To the best of our knowledge, this paper is the first to explicitly acknowledge that different approaches to a mixed-typed language lead to different notions of soundness. Other papers state type soundness theorems for subset of the language (in the spirit of soundiness) or use the name “type soundness” to describe a different property.

Next, we used the three semantics as a guide to arrive at three compilers for Typed Racket. The higher-order compiler is the standard Typed Racket. The first-order compiler is something we built, based on the semantics. The erasure compiler simply ignores the type annotations — similar to Typed Racket’s no-check language.

Using this set-up, we measured the performance of mixed-typed programs via each compiler using the method suggested by Takikawa et. al (POPL 2016). The programs we measured are the non-object-oriented ones from our benchmark suite.
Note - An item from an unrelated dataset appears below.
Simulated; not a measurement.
{"formula": "C10H9BrN4OS", "space_group": "P-1", "property": "electric field gradients and quadrupole couplings", "method": {"name": "r²SCAN+rVV10", "program": "dft", "known_error": "In our tests on 74 crystals, 83 quadrupole couplings of various elements lay typically 10% from the measured ones, and within 25% four times in five, though small ones can be far off."}, "notes": ["The gradients are for atoms at rest. Vzz is the tensor's principal value of largest size. A coupling is the size of eQVzz/h, for the isotope's tabulated quadrupole moment Q (Stone, IAEA, INDC(NDS)-0833, 2021). A site's number counts its element's sites in the structure's order.", "Our tests had no ²H, and no ¹⁴N in a molecule. Where water or a CH₃, NH₃ or NH₄ group turns, a measured coupling is an average, and can be far smaller.", "The remaining notes are on the crystal's structure and ground state.", "In a crystal of molecules, the gap in r²SCAN+rVV10 was typically 35 to 45% narrower than by G₀W₀ in our tests."], "caution": "Some of these results are doubtful; see the notes after them.", "values": {"sites": {"C1": {"Vzz_1e21_V_per_m2": -2.47, "asymmetry": 0.13}, "C2": {"Vzz_1e21_V_per_m2": 4.41, "asymmetry": 0.35}, "C3": {"Vzz_1e21_V_per_m2": 1.16, "asymmetry": 0.6}, "C4": {"Vzz_1e21_V_per_m2": 2.72, "asymmetry": 0.19}, "C5": {"Vzz_1e21_V_per_m2": -3.48, "asymmetry": 0.3}, "C6": {"Vzz_1e21_V_per_m2": -1.57, "asymmetry": 0.14}, "C7": {"Vzz_1e21_V_per_m2": -2.96, "asymmetry": 0.87}, "C8": {"Vzz_1e21_V_per_m2": 2.28, "asymmetry": 0.21}, "C9": {"Vzz_1e21_V_per_m2": 1.37, "asymmetry": 0.45}, "C10": {"Vzz_1e21_V_per_m2": 3.26, "asymmetry": 0.21}, "H1": {"Vzz_1e21_V_per_m2": 2.54, "asymmetry": 0.06, "isotope": "2H", "quadrupole_coupling_size_MHz": 0.175, "highest_NQR_line_MHz": 0.134}, "H2": {"Vzz_1e21_V_per_m2": 3.12, "asymmetry": 0.15, "isotope": "2H", "quadrupole_coupling_size_MHz": 0.215, "highest_NQR_line_MHz": 0.17}, "H3": {"Vzz_1e21_V_per_m2": 2.79, "asymmetry": 0.08, "isotope": "2H", "quadrupole_coupling_size_MHz": 0.193, "highest_NQR_line_MHz": 0.148}, "H4": {"Vzz_1e21_V_per_m2": 2.85, "asymmetry": 0.07, "isotope": "2H", "quadrupole_coupling_size_MHz": 0.197, "highest_NQR_line_MHz": 0.151}, "H5": {"Vzz_1e21_V_per_m2": 2.77, "asymmetry": 0.04, "isotope": "2H", "quadrupole_coupling_size_MHz": 0.191, "highest_NQR_line_MHz": 0.145}, "H6": {"Vzz_1e21_V_per_m2": 2.8, "asymmetry": 0.04, "isotope": "2H", "quadrupole_coupling_size_MHz": 0.193, "highest_NQR_line_MHz": 0.147}, "H7": {"Vzz_1e21_V_per_m2": 2.78, "asymmetry": 0.05, "isotope": "2H", "quadrupole_coupling_size_MHz": 0.192, "highest_NQR_line_MHz": 0.147}, "H8": {"Vzz_1e21_V_per_m2": 2.69, "asymmetry": 0.21, "isotope": "2H", "quadrupole_coupling_size_MHz": 0.186, "highest_NQR_line_MHz": 0.149}, "H9": {"Vzz_1e21_V_per_m2": 2.73, "asymmetry": 0.05, "isotope": "2H", "quadrupole_coupling_size_MHz": 0.189, "highest_NQR_line_MHz": 0.144}, "O": {"Vzz_1e21_V_per_m2": 14.0, "asymmetry": 0.49, "isotope": "17O", "quadrupole_coupling_size_MHz": 8.65, "highest_NQR_line_MHz": 2.49}, "N1": {"Vzz_1e21_V_per_m2": -7.76, "asymmetry": 0.49, "isotope": "14N", "quadrupole_coupling_size_MHz": 3.83, "highest_NQR_line_MHz": 3.35}, "N2": {"Vzz_1e21_V_per_m2": 9.72, "asymmetry": 0.64, "isotope": "14N", "quadrupole_coupling_size_MHz": 4.8, "highest_NQR_line_MHz": 4.37}, "N3": {"Vzz_1e21_V_per_m2": -8.32, "asymmetry": 0.96, "isotope": "14N", "quadrupole_coupling_size_MHz": 4.11, "highest_NQR_line_MHz": 4.07}, "N4": {"Vzz_1e21_V_per_m2": -7.06, "asymmetry": 0.82, "isotope": "14N", "quadrupole_coupling_size_MHz": 3.49, "highest_NQR_line_MHz": 3.33}, "S": {"Vzz_1e21_V_per_m2": 22.3, "asymmetry": 0.34, "isotope": "33S", "quadrupole_coupling_size_MHz": 37.4, "highest_NQR_line_MHz": 19.1}, "Br": {"Vzz_1e21_V_per_m2": 74.9, "asymmetry": 0.04, "Vzz_axis": "towards a neighbouring C", "isotope": "79Br", "quadrupole_coupling_size_MHz": 559, "highest_NQR_line_MHz": 280}}}, "structure": {"cell": {"a": 6.732, "b": 6.957, "c": 12.339, "alpha": 82.98, "beta": 87.71, "gamma": 82.46}, "sites": [["C", "2i", 0.0614, 0.2292, 0.4798], ["C", "2i", 0.0857, 0.2449, 0.7506], ["C", "2i", 0.1628, 0.1595, 0.8543], ["C", "2i", 0.1937, 0.2847, 0.9322], ["C", "2i", 0.1969, 0.9543, 0.8828], ["C", "2i", 0.2221, 0.6758, 0.4291], ["C", "2i", 0.2531, 0.2058, 0.0352], ["C", "2i", 0.2561, 0.88, 0.9884], ["C", "2i", 0.2704, 0.1433, 0.4624], ["C", "2i", 0.2829, 0.004, 0.0641], ["H", "2i", 0.0489, 0.4034, 0.7362], ["H", "2i", 0.1214, 0.8971, 0.744], ["H", "2i", 0.1678, 0.4414, 0.9092], ["H", "2i", 0.2802, 0.7234, 0.0099], ["H", "2i", 0.3021, 0.1383, 0.3756], ["H", "2i", 0.2969, -0.0029, 0.5069], ["H", "2i", 0.3285, 0.9436, 0.1459], ["H", "2i", 0.3571, 0.5515, 0.5787], ["H", "2i", 0.373, 0.2299, 0.4954], ["O", "2i", 0.1711, 0.8263, 0.8139], ["N", "2i", 0.0277, 0.7658, 0.4182], ["N", "2i", 0.0587, 0.135, 0.676], ["N", "2i", 0.0632, 0.6851, 0.5949], ["N", "2i", 0.2351, 0.6287, 0.538], ["S", "2i", 0.3987, 0.6447, 0.331], ["Br", "2i", 0.2993, 0.3687, 0.1422]], "relaxed_in": "r²SCAN+rVV10", "starting_structure": "a measured one from the Crystallography Open Database"}, "ground_state": {"method": "r²SCAN+rVV10", "program": "dft", "energy_above_hull_meV_per_atom": 306, "magnetic_order": "none"}, "notes_on_the_results": {"notes": ["By Löwdin's projections, Br's p orbital along the axis of Vzz holds 1.19 electrons, and the two across it 1.94 each on average. These counts move charge from anions to cations, so they compare only between sites with like neighbours, and to about 0.03 electron. In our tests such counts followed large changes of a gradient, but not always those of about 10%.", "Where the asymmetry is near 1, Vzz's sign and axis say little.", "The remaining notes are on the crystal's structure and ground state.", "Its volume ends 5% smaller than in the measured structure from which it began. The calculation leaves out thermal and zero-point expansion."]}, "run_times": {"this_property": ["r²SCAN+rVV10 single point with electric field gradients (52 atoms, 90 k-points): 26 s on 16 vCPUs (AMD EPYC).", "r²SCAN+rVV10 single point (52 atoms, 90 k-points): 38 s on 16 vCPUs (AMD EPYC).", "Together these used 17 vCPU-minutes."]}}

To some extent, the performance results confirm conjectures from the literature. The full results, however, include many surprises — see section 3 of the paper, section B of the supplement, and/or the slides.

Implications

  1. The model in the paper is one way to understand the different approaches to mixed-typed languages. See section 5 of the paper, section D of the supplement, or slide 114.
  2. Programmers using mixed-typed languages need to know what guarantees their types provide. (It is not safe to assume that TypeScript types give the same guarantees as OCaml types!) Section 4 of the paper contains many examples of how the different guarantees may affect practice.
  3. The relative performance of different approaches is more nuanced than the literature suggests. Our paper gives a first systematic comparison based on implementations that have clear areas for improvement. The question is: can we find improvements that lead to asymptotic differences, or is it a battle for constant factors?

Note: in this post, a mixed-typed language is one that allows any combination of static and dynamic typing. A gradually-typed language is one that allows a certain kind of mixing that satisfies properties defined by Siek, Vitousek, Cimini, and Boyland (SNAPL 2015).